Gardening with Hubris
When we bought our house in Wheaton, I was very excited for the opportunity to create my own landscaping. I'd long been fascinated with prairies and it was my dearest wish to recreate a prairie in our backyard. I wanted to see tall grass billowing in the breeze and butterflies frolicking in wildflowers. I wanted to use native plants and I didn't want to be a slave to the suburban imperative of keeping grass short and unnaturally green.
I signed up for a prairie gardening class at a local community college, but it was cancelled for lack of interest. Undeterred, I bought some books and started planning the prairie garden of my dreams. I pictured in my head what I wanted - a sturdy grass for the main part of the lawn, a tall grass for the bottom border, and a wildflower garden on the side.
For our main lawn, I selected buffalo grass for its hearty, drought-resistant nature.

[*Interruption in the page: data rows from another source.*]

formula	system	method	remark	result
bare Mo(110)	ordered monolayer of the alcohol C18H38O (R-OH → RO* + ½ H2, R = octadecyl), 4.77 molecules per nm², 1 per cell	BEEF-vdW on rev-vdW-DF2 geometries	this kind of calculation missed its lab check; such changes were mostly too negative	work-function modification Δϕ due to the coating -2.01 eV
unmodified tungsten (110)	ordered monolayer of the phosphonic acid C8H19O3P (R-PO(OH)2 → RPO3H* + ½ H2, R = octyl), coverage 3.54 molecules nm⁻², 1 per surface cell	rev-vdW-DF2	this kind of calculation missed its lab check; such changes were mostly too negative	work-function modification Δϕ due to the coating -2.16 eV
α-Al₂O₃(0001) (hydroxylated, 15.3 μ-OH/nm²)	ordered monolayer of the silanetriol C2H8O3Si (O-H* + R-Si(OH)3 → O-Si(OH)2R* + H2O, R = ethyl), coverage 5.11 molecules nm⁻², 1 per surface cell	r²SCAN+rVV10 on rev-vdW-DF2 geometries	this kind of calculation missed its lab check; such changes were mostly too negative; the silanes aren't cross-linked	coating-induced work function change Δφ from the vacuum level shift under flat-band conditions 1.06 eV
unmodified ruthenium (0001)	ordered monolayer of the carboxylic acid C13H26O2 (R-COOH → RCOO* + ½ H2, R = dodecyl), coverage 5.29 molecules nm⁻², 1 per surface cell	optB88-vdW on rev-vdW-DF2 geometries	this kind of calculation missed its lab check; such changes were mostly too negative; noisy by about 0.05 eV	work-function modification Δϕ due to the coating -1.84 eV
unmodified cobalt (0001)	ordered monolayer of the thiol C8H18S (R-SH → RS* + ½ H2, R = octyl), coverage 3.81 molecules nm⁻², 1 per surface cell	rev-vdW-DF2	this kind of calculation missed its lab check; such changes were mostly too negative	work-function modification Δϕ due to the coating -1.91 eV
clean monoclinic HfO₂(001)	ordered monolayer of the phosphonic acid C6H7O3P (R-PO(OH)2 → RPO3H* + H*, R = phenyl, H* on a surface anion), coverage 2.53 molecules nm⁻², 2 per surface cell	r²SCAN+rVV10 on rev-vdW-DF2 geometries	this kind of calculation missed its lab check; such changes were mostly too negative; protons moved, so the layer isn't quite the equation's product; includes a rearrangement of the surface	coating-induced work function change Δφ from the vacuum level shift under flat-band conditions -2.33 eV
unmodified tantalum (110)	ordered monolayer of the carboxylic acid C5H10O2 (R-COOH → RCOO* + ½ H2, R = butyl), coverage 5.21 molecules nm⁻², 2 per surface cell	r²SCAN+rVV10 on rev-vdW-DF2 geometries	this kind of calculation missed its lab check; such changes were mostly too negative; a carboxylate has bent over, and binds through its carbon too	work-function modification Δϕ due to the coating -2.46 eV
bare (101) surface of anatase TiO₂	ordered monolayer of the carboxylic acid C5H10O2 (R-COOH → RCOO* + H*, R = butyl, H* on a surface anion), coverage 2.58 molecules nm⁻², 1 per surface cell	r²SCAN+rVV10 on rev-vdW-DF2 geometries	this kind of calculation missed its lab check; such changes were mostly too negative	coating-induced work function change Δφ from the vacuum level shift under flat-band conditions -1.30 eV
bare Cu(111)	ordered monolayer of the phosphonic acid C4H11O3P (R-PO(OH)2 → RPO3H* + ½ H2, R = butyl), 3.64 molecules per nm², 1 per cell	rev-vdW-DF2	this kind of calculation missed its lab check; such changes were mostly too negative	work-function modification Δϕ due to the coating -1.02 eV
clean monoclinic ZrO₂(-111)	ordered monolayer of the sulfonic acid C8H18O3S (R-SO3H → RSO3* + H*, R = octyl, H* on a surface anion), coverage 2.25 molecules nm⁻², 1 per surface cell	r²SCAN+rVV10 on rev-vdW-DF2 geometries	this kind of calculation missed its lab check; such changes were mostly too negative	coating-induced work function change Δφ from the vacuum level shift under flat-band conditions -1.09 eV
pristine (111) face of Cu₂O	ordered monolayer of the carboxylic acid C7H5F9O2 (R-COOH → RCOO* + H*, R = 1H,1H,2H,2H-perfluorohexyl, H* on a surface anion), coverage 1.61 molecules nm⁻², 1 per surface cell	BEEF-vdW on rev-vdW-DF2 geometries	this kind of calculation missed its lab check; such changes were mostly too negative; a non-stoichiometric surface may be more stable; includes a rearrangement of the surface	coating-induced work function change Δφ from the vacuum level shift under flat-band conditions -0.51 eV
pristine (100) face of TiN	ordered monolayer of the phosphonic acid C8H19O3P (R-PO(OH)2 → RPO3* + H2, R = octyl), coverage 4.48 molecules nm⁻², 2 per surface cell	rev-vdW-DF2	this kind of calculation missed its lab check; such changes were mostly too negative	work-function modification Δϕ due to the coating 1.80 eV
α-quartz SiO2(0001) with 9.7 geminal silanols per nm²	ordered monolayer of the silanetriol C8H20O3Si (O-H* + R-Si(OH)3 → O-Si(OH)2R* + H2O, R = octyl), 3.25 molecules per nm², 2 per cell	optB88-vdW on rev-vdW-DF2 geometries	this kind of calculation missed its lab check; such changes were mostly too negative; the silanes aren't cross-linked	coating-induced work function change Δφ from the vacuum level shift under flat-band conditions -0.40 eV
unmodified gold (111)	ordered monolayer of the phosphonic acid C8H19O3P (R-PO(OH)2 → RPO3H* + ½ H2, R = octyl), coverage 3.43 molecules nm⁻², 1 per surface cell	r²SCAN+rVV10 on rev-vdW-DF2 geometries	this kind of calculation missed its lab check; such changes were mostly too negative; without the herringbone reconstruction	work-function modification Δϕ due to the coating -0.70 eV
clean monoclinic WO₃(001)	ordered monolayer of the carboxylic acid C12H24O3 (R-COOH → RCOO* + H*, R = 11-hydroxyundecyl, H* on a surface anion), coverage 1.84 molecules nm⁻², 1 per surface cell	BEEF-vdW on rev-vdW-DF2 geometries	this kind of calculation missed its lab check; such changes were mostly too negative; protons moved, so the layer isn't quite the equation's product	coating-induced work function change Δφ from the vacuum level shift under flat-band conditions -1.25 eV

Within r2SCAN+rVV10, the reaction Mo(C6H6)2 → C12H11Mo* + H* (by C-H scission) at a full inhibitor layer of bis(dimethylamino)dimethylsilane (bound by SiMe2(NMe2)2 → SiC6H17N2* + ½ H2; 2.0 per nm²) on Mo (110), bare (cell footprint 1.54 nm²) (remark: an unconfirmed saddle; the inhibitors move aside, over an unknown barrier) is found to have a reacting C···H separation at the transition state of 1.44 Å, a reacting H···Mo separation at the transition state of 1.84 Å and a reacting C···Mo separation at the transition state of 2.27 Å.

Ge on Si's site next to a vacancy of Si in 4H-SiC [P63mc] (in the lowest form on its migration path) was studied in HSE06 hybrid DFT (remark: a rival form or path lies close; the pair may not be bound; not checked against measurements), where its relaxation volume of the defect with charge 0 equals -6.2 Å^3.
Simulation summary

Formula  Space group  System  Theory  Remark  Surface energy [J/m²]
HfGe2  Cmcm  (110) surface, 3.7 Å film  DFT (PBEsol)  -  1.79
Au-Ag-Zn compound Au5Ag6Zn  #71  (001) facet, 18.1 Å film  BEEF-vdW  doubtful: it includes the strain energy of another functional's geometry  0.79
NiAsO4  I41md  (100) surface, 9.3 Å film  DFT (PBEsol)  -  0.65
Ta-Mo compound Ta2Mo5  #166  (0001) facet, 12.8 Å film  MACE-MPA-0 (machine-learned potential)  -  3.10
D019 WIr3(10-11) slab  -  16.1 Å film  PET-OMat-S (machine-learned potential)  -  3.12
Hf2Ti3Ge4 (hafnium titanium germanide)  #14  (100) facet, 12.9 Å film  HSE06 hybrid DFT  doubtful: it includes the strain energy of another functional's geometry  1.81
Zr3CAs(110) slab  #63  10.0 Å film  HSE06 hybrid DFT  doubtful: it includes the strain energy of another functional's geometry  2.34
Ti-In compound Ti5In  #38  (010) facet, 8.8 Å film  MACE-MPA-0 (machine-learned potential)  -  1.58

To use as the screen and ornamental lining along the fence at the bottom of the yard, I selected a variety of bluestem tall grass that tops out between 7 and 10 feet. Then I found some suitable wildflower mixture for the flower garden. These all fit perfectly into my vision of the lawn.
I dutifully looked at what the plants needed to survive - they all required a lot of sunlight. One book suggested that I carefully watch the yard over the course of several days and map out the availability of sunlight. I didn't so this. Our property faced east we had a line of trees along the south side. The north side was home to one big tree and a few smaller ones. Even so, I thought that it would be okay - that the few hours of sunlight in the morning would be enough to carry my plants through.
All winter, I plotted and thought and waited for my opportunity to change the yard to my vision. In the spring, I spent several weekends pulling up small trees and clearing out a nasty thicket of thorny bushes and weeds at the bottom of the yard. When all of the undesirable plants were removed, it was time to enact my battle plan.
I arranged for the rental of a moving van, which I used to collect some heavy-duty machinery from the local tool rental place. I rented some sort of monstrosity to take up the existing lawn and also rented a rototiller. I bought vast quantities of top soil and brought it all home.
My first snag was the grass-ripper-outer. I just didn't have the strength or confidence to operate it. Peter was drafted into my project and he did a great job getting all the grass ripped up. He also taught me how to use the rototiller and sternly lectured me about safety. He had a helicopter lesson, so I was on my own.
The rototilling was slow going because our house was situated on land that nearly became a quarry instead of a residential area. The house was built on solid bedrock and it was impossible to dig even the smallest hole without finding rocks the size of my head. My rototilling involved a lot of starting and stopping, so I could clear the rocks.
When I was nearly done, I felt something was wrong with the rototiller. I didn't hear anything and it seemed to still be running, but I just has a bad feeling. I stopped, shut the machine off and waited until the blades were still. When I lifted up the machine to look at the blades, one them fell off with a thunk. Had I not stopped when I did, the blade could have flown off the back and kneecapped me. I was forced to return the rototiller and finish the rest by hand - it was an area the size of a large sedan.
Then came the fun part, laying the seed and the top soil and then dragging a board over it to smooth everything out. This whole project ended up taking the whole weekend and left me absolutely exhausted. I had a little bit of a bad feeling, since I hadn't been able to get the ground completely smooth, but I was sure that would be the only glitch in my plan.
The next few weeks were a dreadful pain - full of a lot of watering and waiting and worrying. Finally, the small sprouts of green in the main lawn started to grow. And grow. And grow. But it was strange because they didn't look like blades of grass. They looked like weeds. Lots and lots of weeds. Broad leafed weeds and straggly weeds, dandelions and thistles. Clover. Our yard was not discriminating - any weed could apply.
What we didn't have a lot of was buffalo grass. Turns out, when they say that buffalo grass needs sun, it needs A LOT of sun. Like ten to fifteen hours a day of sun. The two hours of direct sunlight and ten hours of leaf-dappled filtered sunlight were not cutting it at all.
I couldn't will my perfect prairie garden into existence, as hard as I tried. I just didn't have the right canvas. It was like trying to paint with oils on watercolour paper - messy, ugly, and frustrating. If I'd ever stopped to really look at the complete picture of a prairie, instead of fixating on the pretty parts, I'd have realised what was missing - trees. You can have a prairie or you can have a forest, you can't really have both. In my desire to create the picture in my head, I'd forgotten that our backyard was more forest than open meadow.
The lesson learned in my back yard in Wheaton - there are some things that I cannot bend to my will. Some things are entirely outside my control. It's too bad that I had to destroy my backyard to figure this out.